With the compute ordering technique applied, if some elements within a window have already been determined to be 0’s, the other remaining elements are likely to be 0’s; so that the operations involved in computing them can be skipped effectively by predicting the resulting bit to 0. Such prediction may become more accurate if the bit resulting from the adjacent window is also 0. Figure 4 illustrates the concept of this technique. Here, the bit resulting from the adjacent window is 0 and $\tau$ elements in the current window have already been determined to be 0’s, where the window size is $s\times s$ and $\tau \in \left\{1,\cdots ,s^2\right\}$. Since the $s^2-\tau$ elements remaining in the current window are located between the elements of 0’s belonging to the two adjoining windows, they are likely to be 0’s based on the spatial locality, as illustrated in the figure. Therefore, the resulting bit can be predicted to be 0, and the remaining operations can be skipped. Lines 19–21 in Algorithm 1 describes the zero prediction, where the number of the elements that have been computed within the window, denoted by $\theta$, is compared with $\tau$.

Algorithm 1 Block processing flow in TORRES, where $\mathcal{B}\triangleq \left\{0,1\right\}$, and $\mathcal{N}$ and $\mathcal{Z}$ are the natural and integer number sets, respectively

It is worth noting that the prediction relies on the bit resulting from the adjacent window, which could also have been a predicted one. Thus, a misprediction could propagate through windows. To limit the propagation of misprediction, the prediction is not performed for the last window for each series of $\eta$ windows with $\eta >1$, as described by Line 19 in Algorithm 1, where % represents the modulo operation.

Noteworthy remarks are followed.

• To find the spatial locality, the proposed scheme is designed to consider only one adjacent window located to the immediate left of the current window. According to the processing flow in Algorithm 1, this window corresponds to the previous window that has been processed just before the current window for the feature map in a channel. If more windows neighboring the current window were considered, the locality could be found more meticulously. However, it may incur a substantial complexity to find the spatial locality by considering more windows, which may lead to a prohibitive resource overhead for the implementation.

Assignment:
Use the passage on zero prediction to respond to the following.
(a) Which lines in Algorithm 1 describe the zero prediction?
(b) For which window in each series of $\eta$ windows with $\eta >1$ is the prediction not performed?
(c) Where is the one adjacent window that the proposed scheme considers located?

Supplied material:

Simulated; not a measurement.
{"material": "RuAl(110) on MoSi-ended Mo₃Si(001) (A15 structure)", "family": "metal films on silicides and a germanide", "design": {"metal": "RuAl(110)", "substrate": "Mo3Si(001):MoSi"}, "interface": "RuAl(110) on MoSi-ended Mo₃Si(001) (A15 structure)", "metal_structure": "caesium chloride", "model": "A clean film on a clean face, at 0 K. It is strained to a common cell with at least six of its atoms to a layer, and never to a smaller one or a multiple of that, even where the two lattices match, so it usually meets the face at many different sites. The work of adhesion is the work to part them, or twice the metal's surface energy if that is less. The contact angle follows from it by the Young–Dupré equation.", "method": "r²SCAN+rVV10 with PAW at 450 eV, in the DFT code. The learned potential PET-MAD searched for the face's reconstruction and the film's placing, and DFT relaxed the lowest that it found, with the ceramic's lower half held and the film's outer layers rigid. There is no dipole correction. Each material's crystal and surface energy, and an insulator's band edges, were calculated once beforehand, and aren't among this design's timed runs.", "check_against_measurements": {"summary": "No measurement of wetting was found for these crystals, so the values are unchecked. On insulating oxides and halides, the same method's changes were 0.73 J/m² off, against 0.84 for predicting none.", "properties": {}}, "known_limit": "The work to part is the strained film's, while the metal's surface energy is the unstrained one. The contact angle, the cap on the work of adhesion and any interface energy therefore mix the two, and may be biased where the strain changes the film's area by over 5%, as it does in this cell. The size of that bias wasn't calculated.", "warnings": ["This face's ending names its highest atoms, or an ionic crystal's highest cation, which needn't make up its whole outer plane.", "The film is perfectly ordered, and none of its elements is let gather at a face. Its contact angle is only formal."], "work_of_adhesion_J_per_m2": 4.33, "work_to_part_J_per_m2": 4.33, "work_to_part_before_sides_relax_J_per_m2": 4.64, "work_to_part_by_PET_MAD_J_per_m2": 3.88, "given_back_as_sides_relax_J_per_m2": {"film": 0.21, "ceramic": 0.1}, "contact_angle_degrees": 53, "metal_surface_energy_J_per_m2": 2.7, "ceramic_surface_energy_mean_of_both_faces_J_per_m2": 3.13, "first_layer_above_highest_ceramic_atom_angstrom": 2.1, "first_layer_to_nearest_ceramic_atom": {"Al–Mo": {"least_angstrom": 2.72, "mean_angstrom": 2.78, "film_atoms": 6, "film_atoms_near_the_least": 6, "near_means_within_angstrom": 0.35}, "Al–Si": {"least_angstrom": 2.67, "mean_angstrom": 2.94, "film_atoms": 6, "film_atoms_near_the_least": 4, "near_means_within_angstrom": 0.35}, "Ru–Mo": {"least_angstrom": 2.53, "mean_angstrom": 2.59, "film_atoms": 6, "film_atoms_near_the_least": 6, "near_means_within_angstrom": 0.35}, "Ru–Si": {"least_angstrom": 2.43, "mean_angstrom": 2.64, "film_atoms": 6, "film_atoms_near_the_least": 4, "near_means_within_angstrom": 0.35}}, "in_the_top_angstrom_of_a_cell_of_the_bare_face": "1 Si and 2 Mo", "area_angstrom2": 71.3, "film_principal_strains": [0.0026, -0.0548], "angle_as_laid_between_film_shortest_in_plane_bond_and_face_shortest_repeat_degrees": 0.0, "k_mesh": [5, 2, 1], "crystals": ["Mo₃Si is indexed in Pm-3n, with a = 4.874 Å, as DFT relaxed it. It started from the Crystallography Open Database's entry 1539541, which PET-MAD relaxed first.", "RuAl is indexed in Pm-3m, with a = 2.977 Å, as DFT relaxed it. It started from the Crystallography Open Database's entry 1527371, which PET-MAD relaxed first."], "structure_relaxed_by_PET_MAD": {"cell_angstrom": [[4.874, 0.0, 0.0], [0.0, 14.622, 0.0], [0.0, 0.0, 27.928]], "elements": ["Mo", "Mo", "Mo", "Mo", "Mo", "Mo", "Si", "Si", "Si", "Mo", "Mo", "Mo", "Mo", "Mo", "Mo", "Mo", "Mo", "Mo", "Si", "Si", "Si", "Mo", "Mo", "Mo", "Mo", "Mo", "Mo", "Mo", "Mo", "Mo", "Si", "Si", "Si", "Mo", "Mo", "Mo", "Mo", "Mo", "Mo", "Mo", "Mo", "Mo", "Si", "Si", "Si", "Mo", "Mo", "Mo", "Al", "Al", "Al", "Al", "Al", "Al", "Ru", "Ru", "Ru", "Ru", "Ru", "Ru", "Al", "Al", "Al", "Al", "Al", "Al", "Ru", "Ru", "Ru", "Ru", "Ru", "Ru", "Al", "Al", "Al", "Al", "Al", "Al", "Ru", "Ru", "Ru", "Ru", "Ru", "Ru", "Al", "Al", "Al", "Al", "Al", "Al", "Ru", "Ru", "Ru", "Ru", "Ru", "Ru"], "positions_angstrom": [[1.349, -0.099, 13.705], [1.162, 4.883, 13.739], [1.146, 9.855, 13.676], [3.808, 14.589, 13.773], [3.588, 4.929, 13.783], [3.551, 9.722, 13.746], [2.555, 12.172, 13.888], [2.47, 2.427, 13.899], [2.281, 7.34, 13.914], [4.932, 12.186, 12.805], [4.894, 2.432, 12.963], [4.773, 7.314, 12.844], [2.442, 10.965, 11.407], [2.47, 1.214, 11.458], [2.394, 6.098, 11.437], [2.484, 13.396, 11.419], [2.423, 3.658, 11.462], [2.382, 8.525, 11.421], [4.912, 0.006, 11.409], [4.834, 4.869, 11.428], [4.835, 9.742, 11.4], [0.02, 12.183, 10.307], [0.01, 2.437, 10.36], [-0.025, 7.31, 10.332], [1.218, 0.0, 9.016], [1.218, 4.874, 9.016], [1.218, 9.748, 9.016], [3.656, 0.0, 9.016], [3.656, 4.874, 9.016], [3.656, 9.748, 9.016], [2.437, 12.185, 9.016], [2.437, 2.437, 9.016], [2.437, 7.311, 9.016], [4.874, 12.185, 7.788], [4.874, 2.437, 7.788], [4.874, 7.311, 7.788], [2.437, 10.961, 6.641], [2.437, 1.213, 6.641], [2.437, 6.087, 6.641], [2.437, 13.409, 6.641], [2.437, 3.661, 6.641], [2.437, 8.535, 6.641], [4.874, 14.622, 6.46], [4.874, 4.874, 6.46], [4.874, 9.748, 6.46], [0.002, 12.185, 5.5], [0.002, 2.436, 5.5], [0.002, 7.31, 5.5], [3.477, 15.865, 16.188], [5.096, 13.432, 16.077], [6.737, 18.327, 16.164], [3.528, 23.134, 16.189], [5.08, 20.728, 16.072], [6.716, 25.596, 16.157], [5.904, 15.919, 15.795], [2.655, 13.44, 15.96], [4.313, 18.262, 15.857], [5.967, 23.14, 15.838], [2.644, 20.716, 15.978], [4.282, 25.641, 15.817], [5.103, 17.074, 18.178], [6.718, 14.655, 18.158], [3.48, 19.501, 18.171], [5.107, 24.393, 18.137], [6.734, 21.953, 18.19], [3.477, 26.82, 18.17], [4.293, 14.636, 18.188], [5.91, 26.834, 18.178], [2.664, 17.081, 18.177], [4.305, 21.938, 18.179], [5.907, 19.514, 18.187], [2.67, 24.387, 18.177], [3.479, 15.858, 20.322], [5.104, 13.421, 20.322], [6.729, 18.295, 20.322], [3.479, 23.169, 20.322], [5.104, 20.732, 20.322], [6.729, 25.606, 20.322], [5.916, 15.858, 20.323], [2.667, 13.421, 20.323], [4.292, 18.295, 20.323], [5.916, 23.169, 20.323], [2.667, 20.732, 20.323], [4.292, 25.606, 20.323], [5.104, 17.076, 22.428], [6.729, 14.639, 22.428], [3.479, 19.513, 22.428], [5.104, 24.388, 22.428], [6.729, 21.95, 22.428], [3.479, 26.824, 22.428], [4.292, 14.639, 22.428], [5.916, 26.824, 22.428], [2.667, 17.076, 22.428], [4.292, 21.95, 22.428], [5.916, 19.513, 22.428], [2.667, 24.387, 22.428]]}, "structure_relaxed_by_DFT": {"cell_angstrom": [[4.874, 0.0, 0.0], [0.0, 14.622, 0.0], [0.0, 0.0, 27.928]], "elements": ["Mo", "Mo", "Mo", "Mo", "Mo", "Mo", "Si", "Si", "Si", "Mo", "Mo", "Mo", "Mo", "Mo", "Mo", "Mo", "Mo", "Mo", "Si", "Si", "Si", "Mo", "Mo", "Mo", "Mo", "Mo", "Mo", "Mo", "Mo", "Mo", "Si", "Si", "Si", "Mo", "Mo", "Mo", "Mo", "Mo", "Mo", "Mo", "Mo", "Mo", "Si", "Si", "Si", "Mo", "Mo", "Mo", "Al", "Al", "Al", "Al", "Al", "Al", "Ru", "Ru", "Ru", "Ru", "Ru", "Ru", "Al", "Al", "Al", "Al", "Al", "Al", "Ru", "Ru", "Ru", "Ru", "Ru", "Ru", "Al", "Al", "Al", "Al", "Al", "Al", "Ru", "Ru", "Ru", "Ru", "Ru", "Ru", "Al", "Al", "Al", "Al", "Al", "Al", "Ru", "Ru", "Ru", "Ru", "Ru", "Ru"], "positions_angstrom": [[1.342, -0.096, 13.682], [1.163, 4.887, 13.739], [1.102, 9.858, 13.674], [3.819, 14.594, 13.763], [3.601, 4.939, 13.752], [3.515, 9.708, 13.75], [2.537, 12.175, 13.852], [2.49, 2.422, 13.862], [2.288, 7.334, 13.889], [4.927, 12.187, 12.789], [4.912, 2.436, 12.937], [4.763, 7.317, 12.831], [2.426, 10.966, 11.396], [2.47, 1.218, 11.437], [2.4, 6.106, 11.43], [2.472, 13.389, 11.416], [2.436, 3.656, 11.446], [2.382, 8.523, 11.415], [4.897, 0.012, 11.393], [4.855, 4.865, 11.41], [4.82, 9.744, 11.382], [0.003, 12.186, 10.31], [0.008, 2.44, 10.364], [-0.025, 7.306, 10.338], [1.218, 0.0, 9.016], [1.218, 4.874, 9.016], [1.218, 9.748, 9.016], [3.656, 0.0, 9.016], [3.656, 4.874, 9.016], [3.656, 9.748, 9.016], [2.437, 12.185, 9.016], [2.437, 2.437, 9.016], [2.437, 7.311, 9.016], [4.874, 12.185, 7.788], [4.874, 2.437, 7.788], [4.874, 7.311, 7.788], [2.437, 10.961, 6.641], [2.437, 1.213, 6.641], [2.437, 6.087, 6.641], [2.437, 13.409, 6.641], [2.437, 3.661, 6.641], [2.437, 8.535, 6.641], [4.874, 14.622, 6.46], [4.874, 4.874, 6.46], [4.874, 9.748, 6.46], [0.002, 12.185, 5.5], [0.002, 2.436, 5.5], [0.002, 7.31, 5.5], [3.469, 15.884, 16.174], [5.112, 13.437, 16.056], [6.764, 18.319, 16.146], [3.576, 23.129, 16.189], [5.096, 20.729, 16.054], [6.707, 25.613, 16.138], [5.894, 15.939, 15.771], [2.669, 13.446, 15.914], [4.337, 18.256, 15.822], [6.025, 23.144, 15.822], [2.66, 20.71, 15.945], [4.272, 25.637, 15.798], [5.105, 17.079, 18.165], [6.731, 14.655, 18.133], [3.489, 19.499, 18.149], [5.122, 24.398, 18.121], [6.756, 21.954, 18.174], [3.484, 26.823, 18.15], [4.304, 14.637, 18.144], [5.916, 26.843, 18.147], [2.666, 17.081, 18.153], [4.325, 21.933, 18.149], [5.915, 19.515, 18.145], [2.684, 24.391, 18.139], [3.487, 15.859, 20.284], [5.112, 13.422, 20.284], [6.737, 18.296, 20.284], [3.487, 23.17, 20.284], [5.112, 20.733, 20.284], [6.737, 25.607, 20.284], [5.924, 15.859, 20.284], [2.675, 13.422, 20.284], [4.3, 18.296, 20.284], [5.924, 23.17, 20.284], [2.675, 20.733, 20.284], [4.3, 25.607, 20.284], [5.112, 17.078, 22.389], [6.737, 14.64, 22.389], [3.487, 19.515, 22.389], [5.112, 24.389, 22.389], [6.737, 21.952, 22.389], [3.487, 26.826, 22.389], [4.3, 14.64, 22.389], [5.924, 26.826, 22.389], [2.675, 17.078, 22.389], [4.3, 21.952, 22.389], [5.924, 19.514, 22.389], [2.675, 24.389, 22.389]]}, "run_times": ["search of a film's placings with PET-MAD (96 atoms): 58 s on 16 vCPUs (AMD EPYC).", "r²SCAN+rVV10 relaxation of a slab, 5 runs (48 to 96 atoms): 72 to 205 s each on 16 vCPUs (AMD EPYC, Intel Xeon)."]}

Worked solution:
(a) Lines 19–21 describe the zero prediction.
(b) The prediction is not performed for the last window.
(c) It is located to the immediate left of the current window.